In 2019, Khadija Mohamed was among the first cohort of Narratio Fellows, participating in a program designed to help resettled refugee teens in Syracuse share their stories through writing and art.
Two years later, Mohamed became an artist-in-residence with the program, and now, the rising Syracuse University junior is a research assistant and co-designer of the curriculum for Write Out, a creative writing program for students across the city.
While Mohamed’s peer mentorship is largely the result of her own initiative, Brice Nordquist, director of the College of Arts and Sciences’ (A&S’) Engaged Humanities Network (EHN), hopes to turn that participation into the norm.
With an $18,350 grant from the Central New York Community Foundation, EHN wants to interconnect elements of three programs run in collaboration with the North Side Learning Center, both to increase participation and bolster mentorship and support for resettled refugee youth to pursue higher education.

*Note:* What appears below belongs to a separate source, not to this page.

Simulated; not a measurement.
{"formula": "Pd8InTe2", "space_group": "C2/m", "property": "optical response and colour of a metal", "method": {"name": "r²SCAN", "program": "dft", "known_error": "In our tests on 21 metals, its reflectance near 633 nm missed the measured one by 4 percentage points in the median, but by 19 to 28 in copper, TiN and AuAl₂, and in an earlier test by 38 in VN."}, "notes": ["The spectrum is that of independent particles, without local fields or spin–orbit coupling. The free electrons' damping isn't calculated, but taken as 0.1 eV. The transitions between bands are smeared by 0.1 eV, and their lifetimes, which would smooth peaks and dips, are left out.", "A reflectance is a flat surface's at normal incidence, and the colour is that of its mirror reflection in daylight. They and ε are means over polarisations. The film is free-standing and has that mean ε, and the sunlight is AM1.5G. The sphere is far smaller than the wavelength, and a value for a range is a mean over photon energy.", "The lowest plasmon is taken as the first energy at which ε₁ rises through zero with an ε₂ under 2, or under 5 if that zero is sharp."], "structure": {"cell": {"a": 15.335, "b": 4.105, "c": 6.349, "beta": 109.24}, "sites": [["Pd", "4i", 0.0857, 0, 0.4564], ["Pd", "4i", 0.1776, 0, 0.9361], ["Pd", "4i", 0.3611, 0, 0.7973], ["Pd", "4i", 0.4634, 0, 0.2576], ["In", "2a", 0, 0, 0], ["Te", "4i", 0.3073, 0, 0.338]], "relaxed_in": "r²SCAN", "starting_structure": "a calculated one from the Alexandria database"}, "values": {"unscreened_plasma_energy_of_free_electrons_eV": 3.94, "least_unscreened_plasma_energy_over_polarisations_eV": 2.7, "polarisation_of_plasmon_and_onset": "in the direction in which the crystal conducts best", "lowest_plasmon_eV": null, "interband_onset_eV": null, "reflectance_percent": {"450 nm": 56, "550 nm": 61, "633 nm": 63, "650 nm": 63}, "permittivity_at_633_nm": {"ε1": -7.7, "ε2": 22}, "interband_ε2": {"0.5 eV": 55, "0.75 eV": 38, "1 eV": 38, "1.25 eV": 38, "1.5 eV": 33, "2 eV": 21, "3 eV": 9.6, "5 eV": 5.2}, "plasmonic_quality_−ε1/ε2_at_633_nm": 0.35, "colour_CIELAB": {"L*": 82, "a*": 0, "b*": 4, "C*": 4}, "sunlight_absorbed_by_an_opaque_piece_percent": 38, "daylight_through_a_10_nm_film_percent": 24, "width_of_hyperbolic_range_eV": 0.0, "absorption_of_a_small_sphere_in_water_um2_per_um3": {"400 to 700 nm": 19, "700 to 1350 nm": 4.1}, "mean_interband_ε2_from_800_to_2500_nm": 39}, "ground_state": {"method": "r²SCAN", "program": "dft", "energy_above_hull_meV_per_atom": 10, "magnetic_order": "none"}, "notes_on_the_results": {"notes": ["The free electrons' plasma energy is 3.94 eV (5.1 at 34° from c, 3.6 along b and 2.7 at 14° from a). The plasmon is given for light polarised in the direction in which the crystal conducts best. That polarisation's ε₁ first rises through zero at 5.17 eV, but with an ε₂ of 5.1 that is too damped to count as a plasmon. That polarisation has no plasmon up to 24 eV.", "For light polarised in the direction in which the crystal conducts best, the ε₂ of the transitions between bands is already over 1 at 0.3 eV, the lowest energy that is looked at, so no onset is given.", "At 633 nm, depending on the polarisation, the reflectance runs from 60 to 68%, a contrast of 8 points.", "The absorption of a small sphere of it in water has no strong, clear peak between 0.5 and 5 eV, but rises to 72 μm² per μm³ by 5 eV. The sphere's plasmon needs ε₁ near −3.5 and a small ε₂.", "From 0.55 eV to 1.49 eV, ε₁ is negative for one polarisation and positive for another, and that is the widest of several such stretches. But to count as hyperbolic it has to be larger in size than ε₂ in both, and no such range is 0.05 eV wide. Within that stretch it comes nearest at 0.91 eV, where ε is −16 + 37i at 40° from c and 15 + 36i at 21° from a."]}, "run_times": {"this_property": ["r²SCAN single point with independent-particle optics (11 atoms, 405 k-points, 192 bands, k·p interpolation between the k-points): 92 s on 16 vCPUs (AMD EPYC)."]}}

EHN was founded by Nordquist in 2020, an outgrowth of his own community engagement since moving to Syracuse in 2013. It serves as an umbrella organization that seeds, supports, and connects teams of undergraduate and graduate students, faculty, and staff working on community-based arts and humanities projects with historically marginalized communities in Syracuse and Central New York.
The CNY Community Foundation grant will support the Narratio Fellowship, a year-long program for resettled high school and early college students; Write Out, an after school writing program for elementary and middle schoolers; and North Side Speech and Debate, an after school public speaking program for high school students.
“Each of these projects works with different age groups. The grant funding will help us build a structure to interconnect the projects in terms of the curriculum, collection of the student work, and the assessment of the programs,” says Nordquist, associate professor of writing and rhetoric and the Dean’s Professor of Community Engagement in A&S. “Our goal is to be able to move students through these enrichment programs from middle school all the way through early college so that they have sustained, coherent humanities and arts projects and experiences.”
The grant supports a strategic planning retreat, which will inform the hiring of an educational consultant for assistance with curricular design to meet defined objectives. There are also funds earmarked for the creation of a digital portfolio to store and showcase student work. Nordquist says many older students have used creative work produced in these programs as the basis for college or scholarship applications. The proposed e-portfolio will store all of a student’s projects from their EHN programs for the duration of their participation—potentially from age 11 until their early 20s.
“The e-portfolio is a way of collecting their work, specifically intended so the student can use it for educational and professional opportunities beyond their time at North Side,” says Nordquist.
There are also funds to support peer mentorship. “That’s a big key to this,” he says. “This structure will create a process for program participants to cycle back as paid leaders, so that over time, these programs are sustained by the community itself, rather than being driven by Syracuse University representatives.”